▸ Exercise objective
Everything in the data that follows has to be repeated verbatim.

▸ Supplied data
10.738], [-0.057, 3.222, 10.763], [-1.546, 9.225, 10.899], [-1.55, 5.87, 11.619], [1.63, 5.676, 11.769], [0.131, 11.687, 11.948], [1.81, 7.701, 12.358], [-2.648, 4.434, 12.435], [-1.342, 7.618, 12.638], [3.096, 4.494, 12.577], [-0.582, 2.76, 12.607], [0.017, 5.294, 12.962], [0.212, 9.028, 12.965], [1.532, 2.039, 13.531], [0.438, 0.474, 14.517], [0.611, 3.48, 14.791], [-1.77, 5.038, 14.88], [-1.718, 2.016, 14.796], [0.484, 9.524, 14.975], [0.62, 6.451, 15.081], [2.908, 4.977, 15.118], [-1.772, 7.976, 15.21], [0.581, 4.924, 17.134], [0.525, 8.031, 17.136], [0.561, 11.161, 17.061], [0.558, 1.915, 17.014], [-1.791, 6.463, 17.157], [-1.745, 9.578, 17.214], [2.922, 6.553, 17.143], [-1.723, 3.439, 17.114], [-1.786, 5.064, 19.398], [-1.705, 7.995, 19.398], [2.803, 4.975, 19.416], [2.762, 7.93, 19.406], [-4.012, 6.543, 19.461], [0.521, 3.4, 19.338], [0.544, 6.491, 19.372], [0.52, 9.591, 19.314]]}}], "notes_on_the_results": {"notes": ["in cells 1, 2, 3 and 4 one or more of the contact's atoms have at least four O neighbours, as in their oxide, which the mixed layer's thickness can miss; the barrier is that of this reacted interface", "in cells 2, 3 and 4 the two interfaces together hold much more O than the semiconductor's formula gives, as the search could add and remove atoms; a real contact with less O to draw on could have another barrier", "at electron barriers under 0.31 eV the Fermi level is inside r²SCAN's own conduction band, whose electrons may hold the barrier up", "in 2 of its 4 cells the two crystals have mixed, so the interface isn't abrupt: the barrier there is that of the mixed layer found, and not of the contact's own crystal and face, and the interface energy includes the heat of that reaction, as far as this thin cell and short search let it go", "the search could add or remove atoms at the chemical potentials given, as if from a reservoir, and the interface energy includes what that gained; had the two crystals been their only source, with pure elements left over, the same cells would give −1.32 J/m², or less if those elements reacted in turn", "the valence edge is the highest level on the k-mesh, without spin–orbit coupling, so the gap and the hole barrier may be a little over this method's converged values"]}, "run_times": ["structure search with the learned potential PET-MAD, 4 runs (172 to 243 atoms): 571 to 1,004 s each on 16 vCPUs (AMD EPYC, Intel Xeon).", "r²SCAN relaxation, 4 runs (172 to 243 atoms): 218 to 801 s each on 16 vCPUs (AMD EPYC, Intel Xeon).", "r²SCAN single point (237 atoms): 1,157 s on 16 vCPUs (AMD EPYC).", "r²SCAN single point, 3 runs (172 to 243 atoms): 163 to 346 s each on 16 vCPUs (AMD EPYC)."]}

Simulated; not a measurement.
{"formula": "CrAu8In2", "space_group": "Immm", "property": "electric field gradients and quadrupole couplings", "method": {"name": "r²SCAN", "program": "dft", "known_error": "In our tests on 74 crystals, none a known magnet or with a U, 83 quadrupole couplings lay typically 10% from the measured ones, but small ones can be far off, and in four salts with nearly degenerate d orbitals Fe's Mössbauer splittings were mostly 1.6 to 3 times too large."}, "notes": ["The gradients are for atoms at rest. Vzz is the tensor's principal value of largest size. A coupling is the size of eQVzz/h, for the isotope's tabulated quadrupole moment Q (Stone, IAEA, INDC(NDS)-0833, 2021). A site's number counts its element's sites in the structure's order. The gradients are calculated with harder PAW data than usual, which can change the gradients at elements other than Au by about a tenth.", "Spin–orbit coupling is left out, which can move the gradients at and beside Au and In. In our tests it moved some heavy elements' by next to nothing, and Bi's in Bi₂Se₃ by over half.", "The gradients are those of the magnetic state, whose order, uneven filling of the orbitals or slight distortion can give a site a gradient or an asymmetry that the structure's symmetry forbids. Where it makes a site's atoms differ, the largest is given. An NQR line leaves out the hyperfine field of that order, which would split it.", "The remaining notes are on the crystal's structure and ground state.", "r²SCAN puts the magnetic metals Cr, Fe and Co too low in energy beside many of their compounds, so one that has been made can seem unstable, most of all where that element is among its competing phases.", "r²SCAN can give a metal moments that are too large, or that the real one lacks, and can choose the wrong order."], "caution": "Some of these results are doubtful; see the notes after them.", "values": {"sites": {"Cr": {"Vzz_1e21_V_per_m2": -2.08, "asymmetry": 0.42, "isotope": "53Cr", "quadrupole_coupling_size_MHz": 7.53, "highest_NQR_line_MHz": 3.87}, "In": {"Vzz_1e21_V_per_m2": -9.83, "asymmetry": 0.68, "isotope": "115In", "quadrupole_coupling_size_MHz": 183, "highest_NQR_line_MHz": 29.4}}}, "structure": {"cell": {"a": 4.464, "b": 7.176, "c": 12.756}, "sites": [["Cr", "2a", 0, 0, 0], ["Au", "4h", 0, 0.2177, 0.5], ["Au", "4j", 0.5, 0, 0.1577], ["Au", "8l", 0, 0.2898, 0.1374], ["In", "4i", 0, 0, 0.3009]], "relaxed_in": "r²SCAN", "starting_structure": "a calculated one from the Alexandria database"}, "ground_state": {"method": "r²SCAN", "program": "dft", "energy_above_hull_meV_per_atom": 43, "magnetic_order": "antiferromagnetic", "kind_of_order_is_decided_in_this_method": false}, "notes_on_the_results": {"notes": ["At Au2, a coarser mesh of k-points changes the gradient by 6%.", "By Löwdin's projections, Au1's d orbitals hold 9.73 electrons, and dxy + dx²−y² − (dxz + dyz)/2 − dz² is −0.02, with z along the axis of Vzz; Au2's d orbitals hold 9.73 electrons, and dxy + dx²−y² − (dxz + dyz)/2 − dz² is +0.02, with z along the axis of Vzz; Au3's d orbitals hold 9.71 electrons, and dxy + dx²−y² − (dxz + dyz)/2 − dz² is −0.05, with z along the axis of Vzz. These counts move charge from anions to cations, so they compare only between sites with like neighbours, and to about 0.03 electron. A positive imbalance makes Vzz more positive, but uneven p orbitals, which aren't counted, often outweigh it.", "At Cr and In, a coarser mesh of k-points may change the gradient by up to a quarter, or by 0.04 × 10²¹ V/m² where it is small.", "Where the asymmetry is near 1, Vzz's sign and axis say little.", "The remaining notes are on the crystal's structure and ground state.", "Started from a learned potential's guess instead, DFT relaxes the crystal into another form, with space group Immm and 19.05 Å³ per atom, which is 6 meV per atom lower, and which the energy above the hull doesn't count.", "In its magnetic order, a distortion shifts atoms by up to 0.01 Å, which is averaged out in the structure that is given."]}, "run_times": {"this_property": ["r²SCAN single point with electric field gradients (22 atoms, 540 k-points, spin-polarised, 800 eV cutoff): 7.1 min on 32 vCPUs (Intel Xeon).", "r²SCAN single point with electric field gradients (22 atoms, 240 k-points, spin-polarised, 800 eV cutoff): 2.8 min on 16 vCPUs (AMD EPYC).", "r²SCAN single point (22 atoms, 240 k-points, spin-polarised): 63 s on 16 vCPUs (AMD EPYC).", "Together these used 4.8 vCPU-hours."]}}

▸ Solution to this problem
10.738], [-0.057, 3.222, 10.763], [-1.546, 9.225, 10.899], [-1.55, 5.87, 11.619], [1.63, 5.676, 11.769], [0.131, 11.687, 11.948], [1.81, 7.701, 12.358], [-2.648, 4.434, 12.435], [-1.342, 7.618, 12.638], [3.096, 4.494, 12.577], [-0.582, 2.76, 12.607], [0.017, 5.294, 12.962], [0.212, 9.028, 12.965], [1.532, 2.039, 13.531], [0.438, 0.474, 14.517], [0.611, 3.48, 14.791], [-1.77, 5.038, 14.88], [-1.718, 2.016, 14.796], [0.484, 9.524, 14.975], [0.62, 6.451, 15.081], [2.908, 4.977, 15.118], [-1.772, 7.976, 15.21], [0.581, 4.924, 17.134], [0.525, 8.031, 17.136], [0.561, 11.161, 17.061], [0.558, 1.915, 17.014], [-1.791, 6.463, 17.157], [-1.745, 9.578, 17.214], [2.922, 6.553, 17.143], [-1.723, 3.439, 17.114], [-1.786, 5.064, 19.398], [-1.705, 7.995, 19.398], [2.803, 4.975, 19.416], [2.762, 7.93, 19.406], [-4.012, 6.543, 19.461], [0.521, 3.4, 19.338], [0.544, 6.491, 19.372], [0.52, 9.591, 19.314]]}}], "notes_on_the_results": {"notes": ["in cells 1, 2, 3 and 4 one or more of the contact's atoms have at least four O neighbours, as in their oxide, which the mixed layer's thickness can miss; the barrier is that of this reacted interface", "in cells 2, 3 and 4 the two interfaces together hold much more O than the semiconductor's formula gives, as the search could add and remove atoms; a real contact with less O to draw on could have another barrier", "at electron barriers under 0.31 eV the Fermi level is inside r²SCAN's own conduction band, whose electrons may hold the barrier up", "in 2 of its 4 cells the two crystals have mixed, so the interface isn't abrupt: the barrier there is that of the mixed layer found, and not of the contact's own crystal and face, and the interface energy includes the heat of that reaction, as far as this thin cell and short search let it go", "the search could add or remove atoms at the chemical potentials given, as if from a reservoir, and the interface energy includes what that gained; had the two crystals been their only source, with pure elements left over, the same cells would give −1.32 J/m², or less if those elements reacted in turn", "the valence edge is the highest level on the k-mesh, without spin–orbit coupling, so the gap and the hole barrier may be a little over this method's converged values"]}, "run_times": ["structure search with the learned potential PET-MAD, 4 runs (172 to 243 atoms): 571 to 1,004 s each on 16 vCPUs (AMD EPYC, Intel Xeon).", "r²SCAN relaxation, 4 runs (172 to 243 atoms): 218 to 801 s each on 16 vCPUs (AMD EPYC, Intel Xeon).", "r²SCAN single point (237 atoms): 1,157 s on 16 vCPUs (AMD EPYC).", "r²SCAN single point, 3 runs (172 to 243 atoms): 163 to 346 s each on 16 vCPUs (AMD EPYC)."]}

Simulated; not a measurement.
{"formula": "CrAu8In2", "space_group": "Immm", "property": "electric field gradients and quadrupole couplings", "method": {"name": "r²SCAN", "program": "dft", "known_error": "In our tests on 74 crystals, none a known magnet or with a U, 83 quadrupole couplings lay typically 10% from the measured ones, but small ones can be far off, and in four salts with nearly degenerate d orbitals Fe's Mössbauer splittings were mostly 1.6 to 3 times too large."}, "notes": ["The gradients are for atoms at rest. Vzz is the tensor's principal value of largest size. A coupling is the size of eQVzz/h, for the isotope's tabulated quadrupole moment Q (Stone, IAEA, INDC(NDS)-0833, 2021). A site's number counts its element's sites in the structure's order. The gradients are calculated with harder PAW data than usual, which can change the gradients at elements other than Au by about a tenth.", "Spin–orbit coupling is left out, which can move the gradients at and beside Au and In. In our tests it moved some heavy elements' by next to nothing, and Bi's in Bi₂Se₃ by over half.", "The gradients are those of the magnetic state, whose order, uneven filling of the orbitals or slight distortion can give a site a gradient or an asymmetry that the structure's symmetry forbids. Where it makes a site's atoms differ, the largest is given. An NQR line leaves out the hyperfine field of that order, which would split it.", "The remaining notes are on the crystal's structure and ground state.", "r²SCAN puts the magnetic metals Cr, Fe and Co too low in energy beside many of their compounds, so one that has been made can seem unstable, most of all where that element is among its competing phases.", "r²SCAN can give a metal moments that are too large, or that the real one lacks, and can choose the wrong order."], "caution": "Some of these results are doubtful; see the notes after them.", "values": {"sites": {"Cr": {"Vzz_1e21_V_per_m2": -2.08, "asymmetry": 0.42, "isotope": "53Cr", "quadrupole_coupling_size_MHz": 7.53, "highest_NQR_line_MHz": 3.87}, "In": {"Vzz_1e21_V_per_m2": -9.83, "asymmetry": 0.68, "isotope": "115In", "quadrupole_coupling_size_MHz": 183, "highest_NQR_line_MHz": 29.4}}}, "structure": {"cell": {"a": 4.464, "b": 7.176, "c": 12.756}, "sites": [["Cr", "2a", 0, 0, 0], ["Au", "4h", 0, 0.2177, 0.5], ["Au", "4j", 0.5, 0, 0.1577], ["Au", "8l", 0, 0.2898, 0.1374], ["In", "4i", 0, 0, 0.3009]], "relaxed_in": "r²SCAN", "starting_structure": "a calculated one from the Alexandria database"}, "ground_state": {"method": "r²SCAN", "program": "dft", "energy_above_hull_meV_per_atom": 43, "magnetic_order": "antiferromagnetic", "kind_of_order_is_decided_in_this_method": false}, "notes_on_the_results": {"notes": ["At Au2, a coarser mesh of k-points changes the gradient by 6%.", "By Löwdin's projections, Au1's d orbitals hold 9.73 electrons, and dxy + dx²−y² − (dxz + dyz)/2 − dz² is −0.02, with z along the axis of Vzz; Au2's d orbitals hold 9.73 electrons, and dxy + dx²−y² − (dxz + dyz)/2 − dz² is +0.02, with z along the axis of Vzz; Au3's d orbitals hold 9.71 electrons, and dxy + dx²−y² − (dxz + dyz)/2 − dz² is −0.05, with z along the axis of Vzz. These counts move charge from anions to cations, so they compare only between sites with like neighbours, and to about 0.03 electron. A positive imbalance makes Vzz more positive, but uneven p orbitals, which aren't counted, often outweigh it.", "At Cr and In, a coarser mesh of k-points may change the gradient by up to a quarter, or by 0.04 × 10²¹ V/m² where it is small.", "Where the asymmetry is near 1, Vzz's sign and axis say little.", "The remaining notes are on the crystal's structure and ground state.", "Started from a learned potential's guess instead, DFT relaxes the crystal into another form, with space group Immm and 19.05 Å³ per atom, which is 6 meV per atom lower, and which the energy above the hull doesn't count.", "In its magnetic order, a distortion shifts atoms by up to 0.01 Å, which is averaged out in the structure that is given."]}, "run_times": {"this_property": ["r²SCAN single point with electric field gradients (22 atoms, 540 k-points, spin-polarised, 800 eV cutoff): 7.1 min on 32 vCPUs (Intel Xeon).", "r²SCAN single point with electric field gradients (22 atoms, 240 k-points, spin-polarised, 800 eV cutoff): 2.8 min on 16 vCPUs (AMD EPYC).", "r²SCAN single point (22 atoms, 240 k-points, spin-polarised): 63 s on 16 vCPUs (AMD EPYC).", "Together these used 4.8 vCPU-hours."]}}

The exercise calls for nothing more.